Bush insisted that the United States stood shoulder to shoulder with its NATO ally Turkey over a spate of deadly cross-border attacks by the outlawed Kurdistan Workers' Party (PKK).
"PKK is a terrorist organization. They're an enemy of Turkey. They're an enemy of Iraq. And they're an enemy of the United States," Bush told reporters after the White House meeting.
The president announced a new three-way military partnership grouping the United States, Turkey and Iraq to improve the sharing of real-time intelligence on the PKK.
Washington was also looking at cutting off money flows to the Kurdish rebels, and their ease of travel, he said.
As Pakistan sinks deeper into political crisis, Bush would be loath to see any escalation in tensions between Turkey, another crucial anti-terror partner, and US allies in northern Iraq's autonomous Kurdish region.
As the two leaders met, hundreds of banner-waving ethnic Kurds including many in traditional dress rallied outside the White House with chants of "stop the Turkish invasion."
"We are not after war.

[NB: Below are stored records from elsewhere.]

Q: What does r²SCAN give for Ag1 Ba3 Pd1 (#63)?
A: The mean atomic volume is 41 Å^3/atom.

Simulation summary

- Rb<sub>3</sub>Nb<sub>2</sub>S<sub>11</sub> (space group C2/c): PBEsol (remark: without LO-TO splitting) ω<sub>max</sub>(Γ) 519 cm-1
- Fe<sub>5</sub>Ni<sub>6</sub>Ga (space group C2/m): r2SCAN density of states within about 0.4 eV of the Fermi energy 0.589 states/eV per atom, DOS spin polarization near E<sub>F</sub> -49.90 %, largest atomic spin magnetic moment 3.050 Bohr magnetons
- Ta2Co2Al (space group P4/mbm), +3% biaxial strain in the (001) plane, other dimensions held: LDA mean in-plane stress (negative in compression) 13.10 GPa
- Cd3PbS2Te2 (space group R3m): r²SCAN+rVV10 calculated lowest direct bandgap 0.662 eV
- BaCdAsF (space group P4/nmm): LDA atomic volume 21.9 Å³/atom
- BF<sub>2</sub> (space group P2<sub>1</sub>/c), at 0.5 GPa: HSE06+D3 atomic volume 13.1 Å³/atom [experimental value: BF2 (P21/c) at ambient pressure: volume 14.07 Å³/atom (diffraction)]
- C14 TaCo<sub>2</sub>, +0.5% biaxial strain in the (0001) plane: PBEsol calculated bandgap 0.00 eV
- Zr<sub>2</sub>V<sub>2</sub>S<sub>7</sub>Se (space group Cm): MACE-MPA-0 (machine-learned potential) E<sub>f</sub> -1.09 eV/atom
- AgCu<sub>4</sub>NiSn<sub>2</sub> (space group Pmm2), -3% uniaxial strain along [010]: MS1 calculated bandgap 0.00 eV
- Sr<sub>3</sub>RuFe<sub>2</sub>O<sub>9</sub> (space group P-3m1), +1% biaxial strain in the (11-20) plane: PBEsol atomic volume 11.5 Å³/atom
- B<sub>7</sub>N<sub>4</sub>P<sub>3</sub> (space group I-4m2), +1% uniaxial strain along [100]: GFN1-xTB (tight binding) calculated bandgap 1.82 eV
- BaAg<sub>2</sub>As<sub>2</sub> (space group I4/mmm), -0.8% uniaxial strain along [001]: optB88-vdW atomic volume 23.8 Å³/atom [experimental value: unstrained BaAg2As2 (I4/mmm): volume 23.02 Å³/atom (295 K, diffraction)]
- Ni<sub>2</sub>B<sub>3</sub> (space group P6<sub>3</sub>/mmc): HSE06 atomic volume 8.2 Å³/atom
- HfCoAl5 (space group P4/mmm): BEEF-vdW E<sub>f</sub> -0.43 eV/atom
- CdMg<sub>2</sub>ZnS<sub>4</sub> (space group P3m1): LDA E<sub>f</sub> -1.14 eV/atom
- chalcopyrite AgAlTe<sub>2</sub>, at 4.5 GPa: r2SCAN calculated lowest direct bandgap 2.032 eV [experimental value: AgAlTe2 (I-42d) at ambient pressure: band gap 2.35 eV]
- CrTaNbN<sub>3</sub> (space group P3m1): PET-OMat-S (machine-learned potential) Voigt–Reuss–Hill shear modulus 104.2 GPa, VRH Young's modulus 276.7 GPa, elastic constant C<sub>11</sub> 432.0 GPa, elastic constant C<sub>12</sub> 183.4 GPa, elastic constant C<sub>13</sub> 218.3 GPa, elastic constant C<sub>33</sub> 314.9 GPa
- ZrTiIr (space group Imma), +1% biaxial strain in the (001) plane: r2SCAN maximum first-shell Ir–neighbour separation r<sub>max</sub> 3.193 angstrom, lattice strain perpendicular to the (001) planes -0.959 %
- Cu<sub>2</sub>O (space group Pn-3m): DD-r²SCANH calculated bandgap 1.80 eV [experimental value: band gap 2.17 eV (300 K, direct)]
- Fe<sub>5</sub>Pt<sub>4</sub>Pd (space group Pmmm), at 8 GPa: r²SCAN-L density of states within about 0.2 eV of the Fermi energy 0.567 states/eV per atom, DOS spin polarization near E<sub>F</sub> -42.33 %, largest atomic spin magnetic moment 2.911 Bohr magnetons
- L12 TiPd3 (space group Pm-3m), -2.4% biaxial strain in the (111) plane: HSE06 (remark: without LO-TO splitting) ω<sub>max</sub>(Γ) 256 cm-1
- AgInTe<sub>2</sub> (space group P2<sub>1</sub>): HLE17 hole eff. mass (directional harmonic avg.) 0.292 mₑ, median optical transition energy 3.428 eV
- VCrRh<sub>10</sub> (space group Imm2): r2SCAN density of states within about 0.4 eV of the Fermi energy 1.089 states/eV per atom
- In<sub>3</sub>GaBi<sub>4</sub> (space group R-3m): r2SCAN density of states within about 0.2 eV of the Fermi energy 0.616 states/eV per atom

We have a mandate from the Turkish parliament to conduct an (anti-PKK) operation," Erdogan said at Washington's National Press Club, describing himself has "happy" as a result of his talks with Bush.

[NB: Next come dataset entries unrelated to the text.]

Computed values

compound & symmetry & theory & remark & net magnetic moment μ [μB/atom] \\
\hline
Sc4In2O9 & P-3c1, trigonal & r2SCAN+rVV10 & - & 0.00 \\
Y4TeS2 & R-3m & r2SCAN+rVV10 & the magnetic order is undecided & 0.03 \\
platinum monosulfide & R-3m, rhombohedral & optB86b-vdW & - & 0.00 \\
Y2In3 & Fdd2, orthorhombic & r²SCAN & - & 0.00 \\
BaNi4O8 & R-3m, rhombohedral & r2SCAN+U & - & 0.00 \\
Na3Ag & Pmmn, orthorhombic & r²SCAN & - & 0.00 \\
AgInTeSe & Cc, monoclinic & r2SCAN+rVV10 & - & 0.00 \\
AcNiZn2 & Pnma & r²SCAN & - & 0.00 \\
Lu5Si3 & P6_3/mcm, hexagonal & r²SCAN & - & 0.00 \\
Ti5Re4Al & P4/m, tetragonal & r²SCAN & - & 0.00 \\
Ti2PbC & P63/mmc & r²SCAN & - & 0.00 \\
VZnAl2 & I4/mmm, tetragonal & r²SCAN & - & 0.24 \\
ThCuPO & P4/nmm & r2SCAN+rVV10 & - & 0.00 \\
Ba3RhO5 & Immm, orthorhombic & r²SCAN & the magnetic order is undecided & 0.11 \\
LaPt2B & P6_222, hexagonal & r²SCAN & - & 0.00 \\
MnNbCl6 & P-31c, trigonal & r2SCAN+U & the magnetic order is undecided & 0.75 \\
GaTiO3 & P-31m, trigonal & r²SCAN & - & 0.00 \\
AgZnGaSe3 & Cc, monoclinic & r²SCAN & - & 0.00 \\
cubic Na3SbSe4 & I-43m & HSEsol & - & 0.00 \\
NaSbTeO6 & P-31c & r²SCAN & - & 0.00 \\
YPt3Ge & P4mm, tetragonal & r2SCAN+rVV10 & - & 0.00 \\
HgCd3S4 & P-43m, cubic & r2SCAN+rVV10 & - & 0.00 \\
Ag2GeTeS2 & Cmc2_1, orthorhombic & r2SCAN+rVV10 & - & 0.00 \\
AgCuNiSnO4 & P2/m, monoclinic & r²SCAN & - & 0.00 \\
Simulation summary

[r2SCAN meta-GGA] ordered PbSnS0.5Te1.5 in Pmmm: E_form = -0.37 eV/atom
[r2SCAN meta-GGA] ReCr8 in I4/mmm: E_form = 0.24 eV/atom
[TPSS] HfAuZn4 in P6/mmm (remark: doubtful: it includes the strain energy of another functional's geometry): E_form = -0.23 eV/atom
[DFT-LDA] Cd2ZnO3 in P-3m1 (remark: doubtful: it includes the strain energy of another functional's geometry): E_form = -1.24 eV/atom
[PET-OMAD-S (machine-learned potential)] Mg2CdBN3 in P63/mmc: E_form = -0.58 eV/atom
[DFT-LDA] C5H4N2O3Te2 in P-1: E_form = -0.37 eV/atom
[GGA-PBEsol] Cu5Co7 in P3m1: E_form = 0.09 eV/atom
[r2SCAN meta-GGA] Hf2TiSi2 in C2/m: E_form = -0.72 eV/atom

Computed values

HSE06 run on Li4Mg2Cd2Bi3Sb [Fmm2] (remark: doubtful: it includes the strain energy of another functional's geometry) finished: ΔE_mix vs. P-4m2 Li2MgCdBi2 and P-4m2 Li2MgCdSb2 = 0.898 meV atom⁻¹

{"compound": "NaMnCdGe2 (sodium manganese cadmium germanide)", "space_group": "#11", "method": "DFT (r2SCAN)", "maximum atomic magnetic moment μ_max [μB]": 3.81, "spontaneous magnetization [T]": 0.00, "magnitude of the spin polarisation of the Fermi-level density of states [%]": 0.0, "energy by which FM order is favored over the best competing order [meV per magnetic atom]": -116}
{"compound": "lanthanum hexaboride", "space_group": "#221", "system": "wavelength: 1550, thickness: 10", "method": "DFT (r2SCAN)", "minimum plasma frequency over polarization directions [eV]": 5.54, "optical transmission window width above the lowest-energy plasmon [eV]": 0.22, "spectral reflectance at 1550 nm [%]": 96, "plasmonic figure of merit −ε′/ε″ at 1550 nm": 6.49, "CIELAB lightness": 54, "CIELAB red–green component": -15}
{"compound": "MgAl2Se4 (magnesium aluminum selenide)", "space_group": "#166", "method": "G0W0 with spin-orbit coupling", "theoretical electronic band gap [eV]": 2.75}
{"compound": "KNaLi2(CO3)2", "space_group": "#147", "method": "r2SCAN+rVV10", "ΔH_f [eV per atom]": -1.96}
{"compound": "PaBO4", "space_group": "#141", "method": "an independent-particle absorption spectrum (r2SCAN, shifted to HSE06's gap)", "abs. coeff. (589 nm) [per μm]": 0.00, "birefringence Δn at 589 nm": 0.063, "theoretical optical absorption edge minus bandgap [eV]": 0.16}
{"compound": "CuAuI2 (copper gold iodide)", "space_group": "#49", "method": "hybrid DFT (HSE06)", "theoretical electronic band gap [eV]": 1.87}
{"compound": "SrBr2", "space_group": "Pnma", "method": "r2SCAN+rVV10", "average volume per atom [A^3/atom]": 29.9, "measured": "SrBr2 (P4/n): volume = 32.08 Å³/atom (diffraction)"}
{"compound": "Ti5AlSb2 (titanium aluminum antimonide)", "space_group": "#140", "method": "DFT (r2SCAN)", "average volume per atom [A^3/atom]": 17.8}
{"compound": "barium fluorohydride", "space_group": "#129", "method": "r2SCAN+rVV10", "ΔH_f [eV per atom]": -2.39}
{"compound": "Cs2LiLuBr6", "space_group": "P-3m1", "method": "DFT (PBEsol)", "ΔH_f [eV per atom]": -1.82}
{"compound": "half-Heusler LiMgSb", "space_group": "#216", "method": "DFT (r2SCAN)", "maximum eigenvalue of the hole effective-mass tensor [mₑ]": 0.48, "energy separation to the next band at the valence band maximum [eV]": 0.00, "minimum CB to CB+1 separation ΔE_min around the CBM [eV]": 0.91, "minimum splitting between the top two valence bands near the VBM [eV]": 0.00}
{"compound": "Cs2BiReO6 (cesium bismuth rhenium oxide)", "space_group": "#160", "method": "DFT (r2SCAN)", "ε(0)": 49.4}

r²SCAN+rVV10//rev-vdW-DF2 gives an adlayer of cod on Si-terminated PtSi(011) (axes b < a < c) (1.58 nm² cell, cod: 1,5-cyclooctadiene) (remark: not checked against measurements; the surface itself rearranges; a forced packing, past saturation) an average adsorption energy per adsorbate at a coverage of 4.4 nm⁻² (negative if bound) of -0.15 eV. PBEsol + Boltzmann transport with a constant mean free path predicts that WGe2 (tungsten digermanide) in Pnma, no. 62 (r²SCAN meta-GGA geometry, axes labelled c, a, b from longest to shortest) (remark: the same calculation in r2SCAN missed its lab check; a component's sign depends on the scattering that is assumed) has an ordinary Hall coefficient for B ∥ a and ωcτ ≪ 1 at 295 K (RH < 0 for electrons) of 10.9 ×10⁻¹⁰ m³/C, an ordinary low-field Hall coefficient RH for B ∥ b at 295 K (negative for electrons) of -37.7 ×10⁻¹⁰ m³/C, an initial slope dρ_H/dB of the ordinary Hall resistivity at 295 K for B ∥ c (negative if electron-like) of 3.55 ×10⁻¹⁰ m³/C and an ordinary RH at 295 K (low-field limit, directional average, negative if electron-like) of -7.75 ×10⁻¹⁰ m³/C.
DFT results

Compound & Symmetry & Case & Method & Remark & Result \\
\hline
Cs$_{2}$LiAgThO$_{4}$ & Cm, No. 8 & in the Rb$_{2}$LiAgThO$_{4}$ lattice & HSE & - & wavenumber of the lowest-lying optical phonon at the Brillouin zone centre (negative if imaginary) 53.07 cm^-1 \\
Zr$_{2}$In & I4/mmm, No. 139 & - & BLYP & - & wavenumber of the lowest-lying optical phonon at the Brillouin zone centre (negative if imaginary) 82.29 cm^-1 \\
In$_{3}$GaAlP$_{5}$ & Cm, No. 8 & under 6 GPa & r²SCAN & - & wavenumber of the lowest-lying optical phonon at the Brillouin zone centre (negative if imaginary) 59.28 cm^-1; average high-frequency dielectric constant 8.764; directionally averaged long-wavelength refractive index 2.960 \\
Cs$_{2}$AgAuTiS$_{4}$ & C222, No. 21 & under 0.5 GPa & GGA-PBEsol & - & wavenumber of the lowest-lying optical phonon at the Brillouin zone centre (negative if imaginary) 34.07 cm^-1; average high-frequency dielectric constant 5.784; directionally averaged long-wavelength refractive index 2.405 \\
Ba$_{2}$AgAu$_{4}$As$_{3}$ & P-4m2, No. 115 & in the Ba$_{2}$AgAu$_{4}$Sb$_{3}$ lattice & r²SCAN & - & wavenumber of the lowest-lying optical phonon at the Brillouin zone centre (negative if imaginary) -36.97 cm^-1 \\
SnMoS4 & Cm & +3% biaxial strain in the (100) plane & r2SCAN+rVV10 & doubtful: this method may have relaxed the cell to another structure than the given one & wavenumber of the lowest-lying optical phonon at the Brillouin zone centre (negative if imaginary) 64.00 cm^-1 \\
PbTe2 & I4/mcm & +6.75% shear strain between [110] and [001] & r²SCAN & - & wavenumber of the lowest-lying optical phonon at the Brillouin zone centre (negative if imaginary) -28.84 cm^-1 \\
Ta2ZrTiN4 & P3m1 & - & PET-OMAD-S (machine-learned potential) & - & wavenumber of the lowest-lying optical phonon at the Brillouin zone centre (negative if imaginary) 95.07 cm^-1 \\
BeMg$_{4}$SSe$_{4}$ & R3m, No. 160 & - & r²SCAN & - & wavenumber of the lowest-lying optical phonon at the Brillouin zone centre (negative if imaginary) 37.14 cm^-1 \\
Fr$_{3}$LaF$_{6}$ & I4/m, No. 87 & - & PET-MAD-S 1.6+D3(BJ) (machine-learned potential) & - & wavenumber of the lowest-lying optical phonon at the Brillouin zone centre (negative if imaginary) 13.88 cm^-1 \\
HfVS$_{2}$Te$_{2}$ & P-6m2, No. 187 & in the HfMoS$_{2}$Te$_{2}$ lattice & r2SCAN+rVV10 & - & wavenumber of the lowest-lying optical phonon at the Brillouin zone centre (negative if imaginary) 20.60 cm^-1 \\
Nb$_{4}$N$_{5}$ & I4/m, No. 87 & uniaxial strain ∥ [100]: +1.5% & HSE & - & wavenumber of the lowest-lying optical phonon at the Brillouin zone centre (negative if imaginary) 115.6 cm^-1 \\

DFT results

When the tin antimonide Sn4Sb (No. 12) is calculated with DFT-r2SCAN, the energy of formation is 0.11 eV per atom.
When the thallium bismuth telluride TlBi2Te3 (No. 164) is calculated with r²SCAN+rVV10, the density is 8.19 g/cm³, the energy above competing phases is 84 meV/atom, the cohesive energy is 2.72 eV/atom and the states at Fermi level is 0.50 per eV per atom.
We ran DFT-r2SCAN on the (11-20) surface of O9Si4Sr (No. 188) and found that its surface energy is 1.59 J/m².
We ran r²SCAN+U on Na8Cu4Ti3SnO16 (P-1) and found that its energy of formation is -2.04 eV per atom.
Calculated properties

| formula | system | theory | remark | ²⁹Si a_iso [MHz] | ²⁹Si anisotropic hyperfine parameter b (with A∥ = a + 2b) [MHz] |
|---|---|---|---|---|---|
| elemental silicon | substitutional Mo atom, charge -1, spin 1/2, about D2d symmetry, nucleus: Si with 3 Si at 2.35 to 2.36 Å and 1 Mo at 2.41 Å, 2.41 Å from the atom with the most spin, mean of 4 alike | r2SCAN on HSE06 geometries | the isotropic part lacks core polarization | 40.8 | 0.79 |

The prime minister said Turkey was awaiting concrete action following assurances by Iraq's government that it is clamping down on the PKK.
"And so I will trust this process and we will see what takes place as this process moves along," he said through an interpreter, while declining to say whether Turkey might now review its massed deployment of troops on the border.

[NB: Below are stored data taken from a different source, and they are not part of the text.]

First-principles data

Task: estimate the SevenNet-0 (machine-learned potential) result for Pt3BaSi in No. 129.
Answer: ΔE_f -0.77 eV/atom

Task: estimate the BLYP result for CsIF2 in P63/mmc.
Answer: orientationally averaged effective hole mass (harmonic average) 2.300 m_0, G_H 2.71 GPa, Hill-averaged Young's modulus 7.59 GPa, elastic stiffness constant C11 16.92 GPa and elastic stiffness constant C12 8.98 GPa

Q: What does HSE06+D3 give for C38H52N2O2 in No. 2?
A: The volumetric mass density is 1.179 g/cm³, the average nearest-neighbor distance ⟨d_NN⟩ is 1.126 Å, the unit-cell parameter a is 6.183 Å, the cell parameter along the b axis is 11.39 Å, the c-axis lattice parameter is 11.64 Å and the mean O-site bond distance (CN = 2) is 1.363 Å.

Q: What does DFT-PBEsol give for Mn4SSe2Te in Pmm2 (at 2 GPa)?
A: The net magnetization is 2.30 μB/atom.

Task: estimate the DFT-PBEsol result for AuCaAs in No. 187.
Answer: K_0 68 GPa

Q: What does DFT-PBEsol give for CdBe4Te5 in No. 156?
A: The orientationally averaged effective hole mass (harmonic average) is 0.418 m_0.

Task: estimate the DFT-PBEsol result for Sc5AsTe4 in No. 71.
Answer: electronic DOS in a window of about ±0.2 eV centered on the Fermi energy 0.680 states/eV per atom, G_H 33.57 GPa, Hill-averaged Young's modulus 87.37 GPa, Poisson's ratio (Hill) 0.301, v_L (polycrystal) 4.541 km s⁻¹ and polycrystalline shear wave velocity 2.422 km s⁻¹

Q: What does rSCAN give for CdNa2Br4 in No. 65 (uniaxial strain ε = -2.25% along [001])?
A: The V/N is 28.8 Å^3/atom.

Q: What does DFT-HSE06 give for Ag2BaSiO3Se in No. 35?
A: The volumetric mass density is 5.765 g/cm³, the average nearest-neighbor distance ⟨d_NN⟩ is 2.038 Å, the unit-cell parameter a is 7.953 Å, the cell parameter along the b axis is 9.362 Å, the c-axis lattice parameter is 7.863 Å and the average distance from the O site to its first coordination shell is 1.639 Å.

Task: estimate the DFT-PBEsol result for Pd2AgY3Si2Ge in No. 38 (uniaxial strain ε = +1% along [100]).
Answer: V/N 18.8 Å^3/atom

Task: estimate the r²SCAN+SOC result for NiAs-type PtSb in No. 194.
Answer: V/N 20.9 Å^3/atom
Experiment gives it a volume of 20.10 Å³/atom (diffraction).

Q: What does r²SCAN+SOC give for Ir3CuAl4 in I4/mmm (I4/mmm order with 42% unlike pairs)?
A: The electronic DOS in a window of about ±0.4 eV centered on the Fermi energy is 0.248 states/eV per atom.

Task: estimate the AK13 result for Be2Cd5S6Se in No. 160.
Answer: orientationally averaged effective hole mass (harmonic average) 0.745 m_0

Task: estimate the DFT-PBEsol result for Mg2SiSe4 in No. 164.
Answer: optical extinction coefficient at a wavelength of 193 nm 2.201

Task: estimate the DFT-r2SCAN result for Al6Ga2Fe in No. 189 (up-up-down spin configuration) (remark: doubtful).
Answer: total energy with respect to the ferromagnetically initialised state 0.331 meV per Fe atom

Task: estimate the r²SCAN+rVV10 result for TlBiS in C2/m.
Answer: electronic DOS in a window of about ±0.2 eV centered on the Fermi energy 0.350 states/eV per atom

{"compound": "ZrO2", "space_group": "P-3m1", "method": "r2SCAN+rVV10", "B_0 [GPa]": 72, "measured": "ZrO2 (P21/c): bulk modulus 159 GPa (powder, 298 K, synchrotron X-ray diffraction under hydrostatic pressure)"}
{"compound": "CrMn5RhIr5Pd", "space_group": "I4mm", "method": "r²SCAN", "B_0 [GPa]": 212}
{"compound": "Li2ZnF4", "space_group": "P4122", "method": "r²SCAN", "B_0 [GPa]": 67}
{"compound": "CaMgSnTe3", "space_group": "P3m1", "method": "r2SCAN+rVV10", "B_0 [GPa]": 46}
{"compound": "MgV2O6", "space_group": "Pbcn", "method": "r2SCAN+U", "B_0 [GPa]": 65}
{"compound": "BaCu2Te2", "space_group": "Pnma", "method": "r²SCAN", "B_0 [GPa]": 52}
{"compound": "Ti2CuO", "space_group": "P4/nmm", "method": "r²SCAN", "B_0 [GPa]": 187}
{"compound": "TiV2CrTc2", "space_group": "Cmmm", "method": "r²SCAN", "B_0 [GPa]": 195}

First-principles data

| crystal | symmetry | theory | remark | result |
|---|---|---|---|---|
| orthorhombic SnGaIn | Fmmm, orthorhombic | r²SCAN | elastically unstable | volumetric mass density 6.95 g cm⁻³ |
| orthorhombic ZnSr2As2 | Cmc21, orthorhombic | r2SCAN+rVV10 shifted to the HSE06 gap | - | refractive index along the a axis at 589 nm 3.62; refractive index along the b axis at 589 nm 3.46; c-axis refractive index at 589 nm 3.47 |
| tetragonal MnK2H5 | P4/mmm, tetragonal | r²SCAN | - | average spin moment per Mn atom including induced moments 3.74 μ_B |
| hexagonal VCrSe4 | P-6m2, hexagonal | r2SCAN+rVV10 | - | electron occupation of the 3d subshell per chromium atom 5.0; occupied Cr 3d band center relative to the valence band maximum -2.24 eV; electron occupation of the 3d subshell per vanadium atom 3.8; occupied V 3d band center relative to the valence band maximum -2.13 eV; electron occupation of the 4p subshell per selenium atom 4.3; occupied Se 4p band center relative to the valence band maximum -3.01 eV |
cubic lead iron bismuth oxide Pb2FeBiO6 (Fm-3m, no. 225), under an applied pressure of 7.5 GPa
functional: DFT (PBEsol)
remark: not the ground state
cell volume per atom: 12.8 Å^3/atom

orthorhombic ordered InTe0.25Se0.5S0.25 (Fmm2, no. 42), -4.5% isotropic strain within the (001) plane
functional: DFT-LDA
cell volume per atom: 24.7 Å^3/atom

monoclinic Al3B5As8 (Cm, no. 8)
functional: PET-MAD-S 1.6 (machine-learned potential)
cell volume per atom: 17.4 Å^3/atom

rhombohedral ordered In0.5Al0.5Sb (R3m, no. 160)
functional: revPBE
cell volume per atom: 33.6 Å^3/atom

"We will continue to take those precautions," he said.
Ahead of his meeting with Bush, Erdogan warned "the Turkish people have run out of patience."
But in an interview with the Italian daily La Stampa, Erdogan also said Turkey could call off its threatened incursion if "the Iraq government took urgent and permanent measures against the PKK in Iraqi territory."
Earlier Monday, Iraqi Kurdish regional prime minister Nechirvan Barzani proposed four-party talks to end the PKK incursions -- with his government as one of the participants along with Ankara, Baghdad and Washington.
"This is a transnational issue, complicated by ethnic ties, and no party can find a solution on its own," Barzani wrote in the Washington Post.
But PKK leader Murat Karayilan called on the Iraqi Kurdish leadership to stand by its ethnic kin.
"No action (against the PKK) can be successful ... as long as we, the Kurds, preserve our unity," he told the Firat news agency, considered to be a mouthpiece of the PKK.
Erdogan was being accompanied by Turkish Foreign Minister Ali Babacan and Defense Minister Vecdi Gonul on his brief visit to Washington, before he heads to Rome for talks with Italian Prime Minister Romano Prodi.
Despite Iraq's announcement of new steps to curb the PKK separatists, Babacan said military options "remain on the table."
Some observers fear that US influence with Turkey has been undermined by a push in Congress to label the Ottoman Empire's World War I massacre of ethnic Armenians as "genocide."
But fierce pressure from both Turkey and the White House appears to have paid off for now, with its Democratic authors agreeing late last month to shelve a House debate on the resolution.
"We view this with cautious optimism," Erdogan said, thanking the Bush administration and House members who had spoken out against the bill for fear of its damage to sensitive ties with Turkey.
"We are ready to settle accounts with our history, but our documents indicate that no such genocide took place. In fact our values do not permit our people to commit genocide," the Turkish leader said.